| Work instructions |
Lines that contain the string "observed" are the ones to list; copy all of them from the records.

[Data items]
Content starts

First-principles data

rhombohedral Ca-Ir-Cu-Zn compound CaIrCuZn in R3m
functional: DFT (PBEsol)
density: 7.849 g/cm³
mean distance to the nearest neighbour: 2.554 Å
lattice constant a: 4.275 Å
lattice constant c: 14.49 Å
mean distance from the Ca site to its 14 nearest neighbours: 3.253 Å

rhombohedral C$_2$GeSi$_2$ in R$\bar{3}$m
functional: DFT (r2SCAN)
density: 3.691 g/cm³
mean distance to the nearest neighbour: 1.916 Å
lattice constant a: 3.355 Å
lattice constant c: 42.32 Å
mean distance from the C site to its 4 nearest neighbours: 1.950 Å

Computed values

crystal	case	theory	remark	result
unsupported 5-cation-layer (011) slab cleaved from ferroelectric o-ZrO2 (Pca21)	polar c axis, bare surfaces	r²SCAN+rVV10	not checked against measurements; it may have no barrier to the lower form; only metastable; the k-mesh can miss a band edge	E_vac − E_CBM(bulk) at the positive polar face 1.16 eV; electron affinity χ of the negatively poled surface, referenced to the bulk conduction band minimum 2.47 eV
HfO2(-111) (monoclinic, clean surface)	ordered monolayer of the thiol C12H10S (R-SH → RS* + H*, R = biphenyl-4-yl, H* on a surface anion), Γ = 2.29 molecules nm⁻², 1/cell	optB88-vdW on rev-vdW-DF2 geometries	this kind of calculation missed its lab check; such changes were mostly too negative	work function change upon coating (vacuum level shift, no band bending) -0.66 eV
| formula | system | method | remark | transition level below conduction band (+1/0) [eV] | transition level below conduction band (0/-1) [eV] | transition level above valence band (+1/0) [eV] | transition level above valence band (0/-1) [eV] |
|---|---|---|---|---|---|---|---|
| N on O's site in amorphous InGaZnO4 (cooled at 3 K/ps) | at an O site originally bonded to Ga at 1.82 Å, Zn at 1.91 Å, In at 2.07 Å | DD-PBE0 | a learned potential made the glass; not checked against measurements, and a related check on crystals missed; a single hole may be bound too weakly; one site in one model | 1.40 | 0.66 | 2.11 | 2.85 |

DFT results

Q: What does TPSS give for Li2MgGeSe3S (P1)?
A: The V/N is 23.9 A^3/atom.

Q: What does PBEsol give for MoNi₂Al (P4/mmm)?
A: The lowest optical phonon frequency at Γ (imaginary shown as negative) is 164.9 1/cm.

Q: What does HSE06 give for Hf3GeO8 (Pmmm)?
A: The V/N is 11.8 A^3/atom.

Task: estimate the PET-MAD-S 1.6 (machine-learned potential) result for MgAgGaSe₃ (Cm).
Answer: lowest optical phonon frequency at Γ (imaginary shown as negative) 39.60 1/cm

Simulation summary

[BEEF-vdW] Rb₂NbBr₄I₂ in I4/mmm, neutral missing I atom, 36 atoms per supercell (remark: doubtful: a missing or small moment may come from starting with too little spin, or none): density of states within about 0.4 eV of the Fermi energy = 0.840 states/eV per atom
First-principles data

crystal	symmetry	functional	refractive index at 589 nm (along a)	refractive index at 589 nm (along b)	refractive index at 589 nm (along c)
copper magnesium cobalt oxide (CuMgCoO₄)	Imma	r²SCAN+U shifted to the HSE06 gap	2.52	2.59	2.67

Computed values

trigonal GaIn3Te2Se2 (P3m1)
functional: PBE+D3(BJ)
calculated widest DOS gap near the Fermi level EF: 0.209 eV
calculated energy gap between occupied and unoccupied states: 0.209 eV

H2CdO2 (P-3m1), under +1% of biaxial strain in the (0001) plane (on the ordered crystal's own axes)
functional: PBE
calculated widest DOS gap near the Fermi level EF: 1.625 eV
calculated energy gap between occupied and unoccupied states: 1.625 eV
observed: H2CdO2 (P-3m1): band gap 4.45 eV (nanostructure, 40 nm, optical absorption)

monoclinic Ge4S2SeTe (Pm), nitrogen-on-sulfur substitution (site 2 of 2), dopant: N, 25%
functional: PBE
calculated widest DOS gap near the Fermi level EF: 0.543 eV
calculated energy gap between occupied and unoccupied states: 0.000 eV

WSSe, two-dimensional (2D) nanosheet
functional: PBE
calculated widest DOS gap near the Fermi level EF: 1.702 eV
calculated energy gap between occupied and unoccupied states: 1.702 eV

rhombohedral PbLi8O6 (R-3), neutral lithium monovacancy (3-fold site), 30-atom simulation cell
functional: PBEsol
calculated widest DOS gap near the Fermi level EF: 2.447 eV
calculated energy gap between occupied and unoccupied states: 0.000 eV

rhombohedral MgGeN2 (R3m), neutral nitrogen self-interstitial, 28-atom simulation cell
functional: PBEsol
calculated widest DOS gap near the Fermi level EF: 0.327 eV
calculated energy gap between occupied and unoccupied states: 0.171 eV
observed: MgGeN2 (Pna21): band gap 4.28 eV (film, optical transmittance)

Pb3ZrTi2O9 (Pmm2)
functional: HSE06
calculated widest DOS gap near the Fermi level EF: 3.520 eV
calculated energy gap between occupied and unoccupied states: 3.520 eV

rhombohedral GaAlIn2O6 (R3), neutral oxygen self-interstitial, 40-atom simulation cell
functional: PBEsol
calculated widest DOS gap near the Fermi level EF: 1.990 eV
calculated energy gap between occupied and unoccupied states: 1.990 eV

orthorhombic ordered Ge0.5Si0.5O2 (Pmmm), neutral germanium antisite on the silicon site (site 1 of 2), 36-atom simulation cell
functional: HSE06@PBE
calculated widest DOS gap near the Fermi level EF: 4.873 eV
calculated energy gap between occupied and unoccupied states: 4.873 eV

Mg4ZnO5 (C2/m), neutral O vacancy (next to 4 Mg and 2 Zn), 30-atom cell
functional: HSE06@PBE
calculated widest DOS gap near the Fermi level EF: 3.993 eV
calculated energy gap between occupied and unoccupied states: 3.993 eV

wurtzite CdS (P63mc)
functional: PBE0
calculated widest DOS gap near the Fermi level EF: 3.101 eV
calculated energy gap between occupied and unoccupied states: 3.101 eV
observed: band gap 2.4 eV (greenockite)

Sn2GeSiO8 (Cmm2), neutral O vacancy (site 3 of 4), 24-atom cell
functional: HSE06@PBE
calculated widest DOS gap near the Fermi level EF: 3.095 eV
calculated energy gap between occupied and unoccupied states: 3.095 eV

Content ends

| Answer below |
observed: H2CdO2 (P-3m1): band gap 4.45 eV (nanostructure, 40 nm, optical absorption)
observed: MgGeN2 (Pna21): band gap 4.28 eV (film, optical transmittance)
observed: band gap 2.4 eV (greenockite)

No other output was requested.